# About this exercise
Locate every line in the material below that has the word "binding". Copy each of those lines.

# Data supplied
━━━━━━━━━━━━━━━━━━━━━━━━━━━━━━

First-principles data

We ran PBEsol on rhombohedral silver indium sulfide (space group R3m) and found that its mean atomic volume is 21.4 Å³ per atom. Experimentally, AgInS2 (R-3m) has a volume of 19.76 Å³/atom (diffraction).

We ran GFN1-xTB (tight binding) on InGa4As5 (space group Imm2) (+2% biaxial strain in the (001) plane) and found that its mean atomic volume is 24.6 Å³ per atom.

We ran MACE-MPA-0 (machine-learned potential) on hexagonal BaVSe3 (space group P63/mmc) (-1.5% biaxial strain in the (0001) plane) and found that its mean atomic volume is 24.4 Å³ per atom. Experiment gives unstrained BaVSe3 (P63/mmc) a volume of 24.87 Å³/atom (diffraction).

We ran GFN1-xTB (tight binding) on B20 cobalt monosilicide (space group P213) ((111) plane strained biaxially by +2.4%) and found that its mean atomic volume is 11.7 Å³ per atom.

When tetragonal ordered Cd0.5Zn0.5S (space group P-4m2) is calculated with PBE, the mean atomic volume is 22.9 Å³ per atom.

When Sc2O2Se (space group I4/mmm) is calculated with PBEsol, the mean atomic volume is 14.5 Å³ per atom.

We ran PBEsol on orthorhombic KLaTi2O6 (space group Amm2) ((001) plane strained biaxially by +0.5%) and found that its mean atomic volume is 11.8 Å³ per atom.

We ran PBE on Ti5SnC6 (space group C2/m) and found that its mean atomic volume is 10.7 Å³ per atom.

We ran revPBE on tetragonal ordered Sc0.8Al0.2N (space group I4/mmm) and found that its mean atomic volume is 11.2 Å³ per atom.

When CuPt-ordered InGaSb2 (space group R3m) is calculated with optB88-vdW, the mean atomic volume is 33.7 Å³ per atom.

When Ge7Si5 (space group R3) is calculated with PET-OMat-S (machine-learned potential), the mean atomic volume is 22.2 Å³ per atom.

When cubic RbO4I (space group F-43m) is calculated with PBE, the mean atomic volume is 26.0 Å³ per atom. When RbO4I (I41/a) is measured, the volume is 19.04 Å³/atom (diffraction).

We ran PBEsol on zeta-Fe2N-type ditungsten carbide and found that its mean atomic volume is 12.3 Å³ per atom.

When orthorhombic TiV2NbO8 (space group Pmmm) (at 10 gigapascals) is calculated with SevenNet-0 (machine-learned potential), the mean atomic volume is 10.6 Å³ per atom.

We ran PBE on TmFe6Ge4Si2 (space group Cmcm) and found that its mean atomic volume is 13.5 Å³ per atom.

We ran PBE+D3(BJ) on monoclinic Hf3S4Se2 (space group Cm) ((010) plane strained biaxially by +1%) and found that its mean atomic volume is 22.9 Å³ per atom.

When tetragonal PbZnTe2 (space group I4/mcm) (at 2 gigapascals) is calculated with r2SCAN+SOC, the mean atomic volume is 27.5 Å³ per atom.

We ran PBEsol on orthorhombic GaAl2P3 (space group Imm2) and found that its mean atomic volume is 20.4 Å³ per atom.

We ran PBE on cubic LaOs4As12 (space group Im-3) and found that its mean atomic volume is 18.9 Å³ per atom.

We ran PBE on WSe3 (space group P4/nmm) (remark: doubtful) and found that its mean atomic volume is 38.1 Å³ per atom.

When Cs2CdHgCl6 (space group Fm-3m) is calculated with WC, the mean atomic volume is 28.9 Å³ per atom.

When hexagonal Cs3IBr2 (space group P-6m2) is calculated with PBEsol+D3(BJ), the mean atomic volume is 46.2 Å³ per atom.

When tetragonal NaZnAs (space group P4/nmm) is calculated with PBEsol, the mean atomic volume is 20.0 Å³ per atom.

When PbMn4SeTe4 (space group R3m) is calculated with MACE-MPA-0 (machine-learned potential), the mean atomic volume is 33.7 Å³ per atom.

We ran PBEsol on orthorhombic ordered Ba0.5Sr0.5ZrO3 (space group Pmm2) (-1.5% axial strain in the [001] direction) and found that its mean atomic volume is 14.3 Å³ per atom.

When cubic lead iron tantalate (space group Fm-3m) (spin-unpolarized) is calculated with PBEsol, the mean atomic volume is 11.8 Å³ per atom.

When tetragonal ordered Hf0.25Zr0.5Ti0.25O2 (space group I-4) (+1% axial strain in the [001] direction) is calculated with PET-OMat-S (machine-learned potential), the mean atomic volume is 11.3 Å³ per atom.

When cubic AuMn (space group Pm-3m) is calculated with MACE-MPA-0 (machine-learned potential), the mean atomic volume is 16.6 Å³ per atom.

We ran PBE on K2As2SnS6 (space group P-3) and found that its mean atomic volume is 27.0 Å³ per atom. Measurements on K2As2SnS6 (P-3) find a volume of 25.59 Å³/atom (293 K, diffraction).

We ran PET-OMAD-S (machine-learned potential) on orthorhombic ordered LiTa0.5Nb0.5O3 (space group Amm2) ((100) plane strained biaxially by +1.5%) and found that its mean atomic volume is 14.1 Å³ per atom.

When trigonal GaAl2N3 (space group P3m1) is calculated with PET-OMAD-S (machine-learned potential), the mean atomic volume is 10.8 Å³ per atom.

When trigonal ordered CdS0.5Se0.5 (space group P3m1) (+1.5% axial strain in the [0001] direction) is calculated with Stillinger-Weber (force field), the mean atomic volume is 26.5 Å³ per atom.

━━━━━━━━━━━━━━━━━━━━━━━━━━━━━━

# Solution below
We ran GFN1-xTB (tight binding) on InGa4As5 (space group Imm2) (+2% biaxial strain in the (001) plane) and found that its mean atomic volume is 24.6 Å³ per atom.
We ran GFN1-xTB (tight binding) on B20 cobalt monosilicide (space group P213) ((111) plane strained biaxially by +2.4%) and found that its mean atomic volume is 11.7 Å³ per atom.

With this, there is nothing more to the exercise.